[Opening Document passage section]

SNMP Trap Receiving Configuration
At the end of part one you saw that when a SNMP Trap was received it came with a lot of information AND it did not correctly reflect the state of the service on the sending server. Here are some examples to highlight limitations of our current configuration:
Return to your SSH session to your CentOS server
Type:
service crond stop
Open a web page to http://10.25.5.20/nagiosxi
In the Search field at the top type:
CentOS
Click the Cron Scheduling Daemon service
Click the Schedule a forced immediate check link
Wait while it executes the check and the screen updates, it will go into an CRITICAL state as per the picture below:
Open a web page to http://10.25.5.30/nagiosxi
In the Search field at the top type:
SNMP Traps
Click the SNMP Traps service
On the SNMP Receiving server you will see that the SNMP Traps service looks like the picture below:
Here you can see it has updated the status to reflect the sending server HOWEVER we no longer have any information about the "Users service" which was the previous status
What was just demonstrated is that our current SNMP Trap configuration will only show the status of the last SNMP Trap received. In particular this SNMP Trap service is for ALL SNMP Traps that will come from the sending server (for everything that the sending server server monitors). You can imagine that this isn't exactly helpful.
All of this can be configured to make it more meaningful and useful. So far we have identified the following:
- A lot more information is being display than what is necessary
- The service status is not correctly reflected (always showing Ok)

[Closing Document passage section]

Problem details>
What does the passage on SNMP Trap receiving configuration say on these points?
1. Which command is typed in the SSH session to the CentOS server?
2. What state does the Cron Scheduling Daemon service go into once the forced immediate check is executed?
3. Which SNMP Trap's status is the only one that the current configuration will show?

[Opening Extracted records section]

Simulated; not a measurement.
{"formula": "ZnSiN2", "space_group": "I-42d", "property": "surface energy and band edges", "of": {"face": "(1 0 1)", "terminations": ["N, with Si at 0.27 Å beneath it as cut", "Zn, with N at 0.49 Å beneath it as cut"]}, "method": {"name": "r²SCAN on a slab", "program": "dft"}, "notes": ["The cut breaks 14.4 Zn–N (2.04 Å) and 4.8 Si–N (1.75 Å) bonds per nm², for the two new faces together.", "The slab's two sides differ, so its energy and stress are their means, and any pair of numbers is in the order of the terminations.", "The slab is bare and stoichiometric. A learned potential (PET-OMat) chose its cut.", "The remaining notes are on the crystal's structure and ground state.", "The gap in r²SCAN is typically 20 to 30% too narrow, by our tests."], "caution": "Some of these results are doubtful; see the notes after them.", "structure": {"cell": {"a": 4.441, "c": 8.299}, "sites": [["Zn", "4a", 0, 0, 0], ["Si", "4b", 0, 0, 0.5], ["N", "8d", 0.3062, 0.25, 0.125]], "relaxed_in": "r²SCAN", "starting_structure": "a calculated one from the Alexandria database", "slab": {"atoms": 40, "thickness_A": 19.6, "surface_cell": {"a": 4.44, "b": 5.2, "gamma": 115.3}}}, "values": {"mean_surface_energy_J_per_m2": null, "ionisation_energy_eV": null, "electron_affinity_eV": null}, "ground_state": {"method": "r²SCAN", "program": "dft", "energy_above_hull_meV_per_atom": 7, "magnetic_order": "none"}, "notes_on_the_results": {"notes": ["As cut, the slab has an electric field inside, from a polar cut or from charge that passes between its sides, and it wasn't relaxed. Another termination of this face needn't have one. Such a field tilts a slab's levels, and makes its energy depend on its thickness. So its figures are unreliable, and none is given as a value.", "The remaining notes are on the crystal's structure and ground state.", "The crystal lies 7 meV per atom above another structure of this formula, one from the Materials Project in space group Pna2_1."], "on_the_method": {"known_error": "None applies, since it gives no value."}}, "run_times": {"this_property": ["The learned potential PET-OMat, first guess at the structure, which DFT may not use (8 atoms): 9 s on 4 vCPUs (Intel Xeon).", "The learned potential PET-OMat, screening and relaxations of candidate slabs, 3 runs (at most 128 atoms): from 53 s (1 face) to 8.3 min (13 faces) on 16 vCPUs, summing to 12 min.", "r²SCAN relaxation in a fixed cell, 6 runs (cell with vacuum): from 16 s (32 atoms, 16 k-points, 5 steps) to 47 s (48 atoms, 8 k-points, 18 steps) on 16 vCPUs (AMD EPYC), summing to 3.0 min.", "r²SCAN single point, 9 runs: from 5 s (8 atoms, 128 k-points) to 71 s (8 atoms, 2,431 k-points) on 4 vCPUs (AMD EPYC), summing to 3.1 min.", "r²SCAN single point, 10 runs: from 15 s (40 atoms, 20 k-points, cell with vacuum) to 4.5 min (80 atoms, 78 k-points, cell with vacuum) on 16 vCPUs (AMD EPYC), summing to 9.5 min.", "r²SCAN single point with band energies, 3 runs (cell with vacuum): from 37 s (48 atoms, 16 k-points, bands at 38 k-points) to 79 s (88 atoms, 10 k-points, bands at 21 k-points) on 16 vCPUs (AMD EPYC), summing to 3.0 min.", "r²SCAN single point with band energies (8 atoms, 75 k-points, bands at 1 k-point): 4 s on 4 vCPUs (AMD EPYC).", "HSE06 single point with band energies (8 atoms, 75 k-points, bands at 2 k-points): 10 s on 16 vCPUs (AMD EPYC).", "HSE06 single point, 3 runs (cell with vacuum): from 27 s (32 atoms, 9 k-points) to 47 s (48 atoms, 6 k-points) on 16 vCPUs (AMD EPYC), summing to 1.9 min.", "Together these used 8.2 vCPU-hours.", "These runs were for 5 cuts of its faces together."]}}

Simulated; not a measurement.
{"formula": "Fe3O2F4", "space_group": "C2", "property": "band gap", "method": {"name": "HSE06, without phonons or spin–orbit coupling", "program": "dft", "known_error": "In our tests on 44 magnetic insulators of 3d metals, HSE06 missed the measured gap, mostly an edge of absorption, by 0.7 eV on average, and was usually too wide."}, "notes": ["Coordinates of k are in the reciprocal axes of the conventional cell.", "The remaining notes are on the crystal's structure and ground state.", "r²SCAN+U can choose the wrong magnetic order, or give one to a crystal that really has none."], "structure": {"cell": {"a": 9.219, "b": 6.452, "c": 7.547, "beta": 114.46}, "sites": [["Fe", "2a", 0, 0, 0], ["Fe", "2b", 0, 0.0087, 0.5], ["Fe", "4c", 0.1554, 0.5023, 0.1595], ["Fe", "4c", 0.168, 0.4661, 0.6676], ["O", "2a", 0, 0.2938, 0], ["O", "2a", 0, 0.7016, 0], ["O", "4c", 0.1706, 0.172, 0.6661], ["F", "4c", 0.0686, 0.487, 0.3612], ["F", "4c", 0.0893, 0.9858, 0.2956], ["F", "4c", 0.1655, 0.7796, 0.6622], ["F", "4c", 0.2271, 0.9913, 0.0222]], "relaxed_in": "r²SCAN+U (U = 2.5 eV on Fe)", "starting_structure": "a calculated one from the Materials Project"}, "values": {"band_gap_eV": 1.34, "gap_type": "direct", "valence_top_at": "zone-boundary point k = (0.5, 0.5, −0.5)", "conduction_bottom_at": "zone-boundary point k = (0.5, 0.5, −0.5)", "least_direct_gap_eV": 1.34, "sizes_of_the_largest_moments_within_atomic_spheres_μB": {"Fe": 3.99, "O": 0.23}}, "ground_state": {"method": "r²SCAN+U", "program": "dft", "energy_above_hull_meV_per_atom": 36, "band_gap_eV": 0.81, "magnetic_order": "ferrimagnetic"}, "notes_on_the_results": {"notes": ["Both edges belong to the majority spin."]}, "run_times": {"this_property": ["HSE06 single point with band energies (18 atoms, 45 k-points, bands at 6 k-points, spin-polarised): 88 s on 16 vCPUs (AMD EPYC)."]}}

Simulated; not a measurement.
{"formula": "Bi2O2S", "space_group": "Pnnm", "property": "spin–orbit splittings at the band edges", "method": {"name": "r²SCAN with spin–orbit coupling", "program": "dft", "known_error": "In our tests on 11 semiconductors with no atom heavier than tellurium, r²SCAN's split-off energies were typically 5% under the measured ones (in Carrier and Wei, arXiv:cond-mat/0403409), while its gaps are usually too narrow, and its spin splittings have had only one test against measurement (Sakano et al., arXiv:1205.3005)."}, "notes": ["The bands, and so the gap, were made self-consistent with spin–orbit coupling, with no atom moved.", "The crystal has an inversion, which with time reversal keeps every level twofold, so no band's spins are split.", "Coordinates of k are in the reciprocal axes of the conventional cell.", "The remaining notes are on the crystal's structure and ground state.", "Without spin–orbit coupling, the gap in r²SCAN of a compound of Pb, Bi or Po can be far wider than the real one, as it is in PbTe and Bi₂Te₃.", "With spin–orbit coupling a gap in r²SCAN is usually too narrow, so it needn't be nearer the real one than the gap without."], "structure": {"cell": {"a": 3.92, "b": 11.965, "c": 3.849}, "sites": [["Bi", "4g", 0.1111, 0.3556, 0], ["O", "4g", 0.4232, 0.7486, 0], ["S", "2a", 0, 0, 0]], "relaxed_in": "r²SCAN", "starting_structure": "a calculated one from the Materials Project"}, "values": {"r²SCAN_gap_without_the_coupling_eV": 1.23, "r²SCAN_gap_with_the_coupling_eV": 0.93, "valence_top_at": "zone-boundary point k = (0.5, 0.5, 0)", "conduction_bottom_at": "Γ", "valence_spin_splitting_meV": 0, "valence_spin_splitting_coefficient_α_eV_Å": 0, "conduction_spin_splitting_meV": 0, "conduction_spin_splitting_coefficient_α_eV_Å": 0}, "ground_state": {"method": "r²SCAN", "program": "dft", "energy_above_hull_meV_per_atom": 0, "magnetic_order": "none"}, "notes_on_the_results": {"notes": ["Without the coupling, neither edge is a threefold level that lies clear of the other bands, so no split-off energy is given."]}, "run_times": {"this_property": ["r²SCAN+SOC single point with band energies (10 atoms, 50 k-points, with a search for the band edges): 97 s on 16 vCPUs (AMD EPYC)."]}}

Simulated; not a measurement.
{"formula": "Li4Gd3Pb4", "space_group": "Immm", "property": "plasma frequency and Fermi velocity", "method": {"name": "r²SCAN", "program": "The DFT code and BoltzTraP2 26.3.1", "known_error": "In our tests on 28 metals, its plasma frequencies missed the measured ones by 13% in the median and were mostly too high, most of all in the magnets Fe and FeSn, at 1.7 and 2.6 times the measured."}, "notes": ["BoltzTraP2 interpolated the bands from 1300 irreducible k-points. The sums over the Fermi surface are at 300 K, without spin–orbit coupling. The plasma frequency is Drude's, unscreened. All electrons are taken to have one mean free path λ, which isn't calculated. Correlations that make electrons heavier are left out.", "These are the figures of the magnetic order that is given, and can change much with that order.", "The remaining notes are on the crystal's structure and ground state.", "r²SCAN can choose the wrong magnetic order in a metal."], "structure": {"cell": {"a": 4.669, "b": 7.257, "c": 15.338}, "sites": [["Li", "8l", 0, 0.3096, 0.3259], ["Gd", "2a", 0, 0, 0], ["Gd", "4j", 0.5, 0, 0.3728], ["Pb", "4h", 0, 0.2055, 0.5], ["Pb", "4i", 0, 0, 0.2144]], "relaxed_in": "r²SCAN", "starting_structure": "a guess, made by putting other elements into another crystal's structure, and relaxing or resizing it with learned potentials"}, "values": {"plasma_frequency_eV": 2.47, "rms_fermi_velocity_1e5_m_per_s": 5.01, "resistivity_times_mean_free_path_1e-16_ohm_m2": 42.1, "lowest_plasma_frequency_eV": 1.84, "highest_plasma_frequency_eV": 3.24, "resistivity_times_mean_free_path_along_best_axis_1e-16_ohm_m2": 24.5, "resistivity_times_mean_free_path_along_worst_axis_1e-16_ohm_m2": 72.0}, "ground_state": {"method": "r²SCAN", "program": "dft", "energy_above_hull_meV_per_atom": 0, "magnetic_order": "antiferromagnetic"}, "notes_on_the_results": {"notes": ["The plasma frequency is 3.24 eV along a, 2.10 along c and 1.84 along b, with a root mean square of 2.47. On their own k-mesh, these sums have 0.22 states per eV and atom at the Fermi level.", "The resistivity times λ is 24.5 × 10⁻¹⁶ Ω m² along a, 60.3 along c and 72.0 along b, with a harmonic mean of 42.1."]}, "run_times": {"this_property": ["r²SCAN single point with band energies, 10 runs (22 atoms, 216 k-points, spin-polarised): from 37 s (bands at 88 k-points) to 11 min (bands at 650 k-points) on 16 vCPUs, summing to 36 min.", "BoltzTraP2, band interpolation and Boltzmann transport, 5 runs (22 atoms): from 3 s (16 bands, 42 irreducible k-points) to 10 s (18 bands, 1,300 irreducible k-points) on 4 vCPUs (AMD EPYC), summing to 25 s.", "Together these used 9.7 vCPU-hours."]}}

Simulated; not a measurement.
{"formula": "NaCl", "space_group": "Fm-3m", "property": "the optical frequencies, with the atoms that move in each", "method": {"name": "lattice dynamics at Γ, starting from the crystal as relaxed in SCAN", "program": "VASP 6.6.1", "run_in": "SCAN", "as_run": ["VASP calculated the vibrations at Γ from displacements in SCAN, for the relaxed crystal."], "in_general": "The harmonic frequencies at the zone centre of the primitive cell are calculated in the ground state's own method and magnetic order, for a metal or an insulator. They leave out the longitudinal shift, anharmonicity and the rest of the zone, so they can't show that a crystal is stable. Against 15 or more crystals' measurements, r²SCAN's and HSE06's highest frequency was typically 2 or 3% off, more if soft. Our DFT code gives the force constants, or VASP the forces on displaced atoms, from which our own scripts take them. The scripts impose the crystal's symmetry and the acoustic sum rule, and find the modes."}, "notes": ["VASP calculated the vibrations at Γ from displacements in SCAN, for the relaxed crystal."], "values": {"lowest_optical_vibration_at_Γ_in_cm⁻¹": 179, "highest_vibration_at_Γ_without_the_longitudinal_shift_in_cm⁻¹": 179}, "structure": {"cell": {"a": 5.564}, "sites": [["Na", "4a", 0, 0, 0], ["Cl", "4b", 0.5, 0.5, 0.5]], "relaxed_in": "SCAN", "starting_structure": "a measured one from the Crystallography Open Database"}, "notes_on_the_results": {"notes": ["Optical vibrations at Γ in cm⁻¹: 179 (×3). Its kinetic energy is 61% Na and 39% Cl. In a polar crystal these are the transverse frequencies.", "Each element's frequency in cm⁻¹, if one of its atoms moved in every primitive cell, all in step, with the other atoms held, as a root mean square over sites and directions: Na 140 and Cl 113. That leaves out the forces between an atom and its own copies, the nearest 3.9 Å away, so an atom that moved alone could be far faster. The root mean square of all the frequencies at Γ, with the three acoustic ones as zero, is 127 cm⁻¹."]}, "run_times": {"this_calculation": ["VASP, SCAN forces in one displaced cell for Γ phonons, 4 runs (2 atoms, 6×6×6 k-mesh): 17 to 19 s each on 16 vCPUs, summing to 71 s."]}}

[Closing Extracted records section]

Task solution>
1. service crond stop
2. CRITICAL
3. The last SNMP Trap received